Thursday, March 03, 2011

Perspective

This semester, I am taking two advanced level statistics courses together. Usually the department spreads it out for students so that students take one statistics course at a time, but academic daddy wanted me to get the stats courses out of my way so that I can start analyzing data and publishing soon. I would have never thought of this idea, but when he asked me to, I cribbed, sulked, even tried to reason with him. Each course is demanding and challenging in its own way, replete with homework, assignments, projects, and exams. However, as you would have rightly guessed, it is futile to argue reason with the advisor. It takes less cognitive load to just do what he says.

Starting this year, my weekdays were inundated with stats. I call Thursday my “statistically significant” day, with classes from 9 am continuing right until 5 pm. It would get so tiring that I would cancel workouts later on, head home, and fall asleep out of sheer fatigue. Then there are assignments every week that involves hours of learning to use SPSS and getting work done. My life was suddenly full of big words like heteroscedasticity, multinomial regression, and linear modeling. It wasn’t terribly unbearable, but I wish I could have spread it over subsequent semesters instead of having an indigestion over a stat-enriched diet.

I was in class early morning, really early. At 7 am, I had reached for the 9 am class. I had a midterm later in the afternoon and I had spent a sleepless night cramming. To ensure I don’t fall asleep in the wee hours of dawn, I had showered, and reached the class 2 hours in advance to study some more. As far as I know, there is only one person in the same boat as I was in, taking both the statistics classes together. Everyone else just took one course. He soon joined me in class, and we started sharing woeful thoughts about the impending midterms later in the day. Staying awake at night made me so cranky that I started to crib about how miserable my life was, how I was missing out on a chunk of socializing and having fun because I was always under pressure to finish the assignments for both classes. It’s not that these were the only two classes I was taking, I was taking five courses in all and producing research as well. He asked me why I was taking it if I was so unhappy, and I told him how it was the brilliant idea of my advisor. The momentous time came then and I asked him why he was taking both of these courses together. I could at least blame my advisor, but what was his story?

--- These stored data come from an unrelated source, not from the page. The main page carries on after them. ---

Relaxed surfaces of Al2SiTe (P-3m1)

Miller indices refer to the conventional cell with roughly a = 4.1 Å, c = 13.9 Å. A slab's termination, or an adsorbate's site, needn't be the most stable one. Unless it was free, the lattice is the bulk crystal's, which may come from another functional.

A (0001) slab (4 Al, 2 Si and 2 Te atoms), relaxed in r2SCAN+rVV10 with the first 4 atoms held:
8
Lattice="4.1281 0 0 -2.064 3.575 0 0 0 24.7634" pbc="T T F"
Si 2.064 1.192 10.766
Al 0 2.383 11.364
Al 2.064 1.192 13.399
Si 0 2.383 13.998
Te 0 2.383 7.13
Al 2.064 1.192 8.368
Al 0 2.383 16.395
Te 2.064 1.192 17.633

Nothing could have prepared me for his story. His wife was working and hence he decided to start a PhD. A few months down the line, his wife lost her job and was unable to find one. And yes, they have three kids to take care of. So, it is in his best interests to take as many required courses as he can so that he can graduate early and does not have to spend an extra year taking courses. By the way, we both have been just six months into our programs.

He seemed very matter of fact when he said this, but my jaws dropped as I heard him say that. Nothing could have prepared me for his story. I felt so humbled, and so guilty. Here I was acting like a spoilt brat, cribbing because I couldn’t attend a few seemingly insignificant get-togethers, couldn’t socialize some evenings, and that’s there is to it. I neither had a family to feed, nor had a change of circumstances that would make me plan ahead and load myself with courses to finish my PhD sooner. A carefree, blessed, happy-go-lucky person who had absolutely no responsibilities other than the self-inflicted responsibility of doing well in academics, I was cribbing as if this was the end of the world. His story left me with such a sense of sadness that I am never going to complain about too many courses again. I see now that it is all a matter of perspective.

sunshine

1 comment:

Kolor said...

Very true. The family PhD people are usually the most efficient as well. Get the most work done in the least time. This case shows that there are other with more serious reasons than us. I would like to argue that this is not a good reason for you to take more courses without complaining. Your colleague is missing out on a lot of fun and socializing that being a PhD student is associated with. This time will not come back, ever.

An exaggerated but relevant analogy to this would be for a woman to happily accept discrimination in corporate circles just because somewhere in the world(afghanistan) women are beaten with chains for mistakenly baring their skin.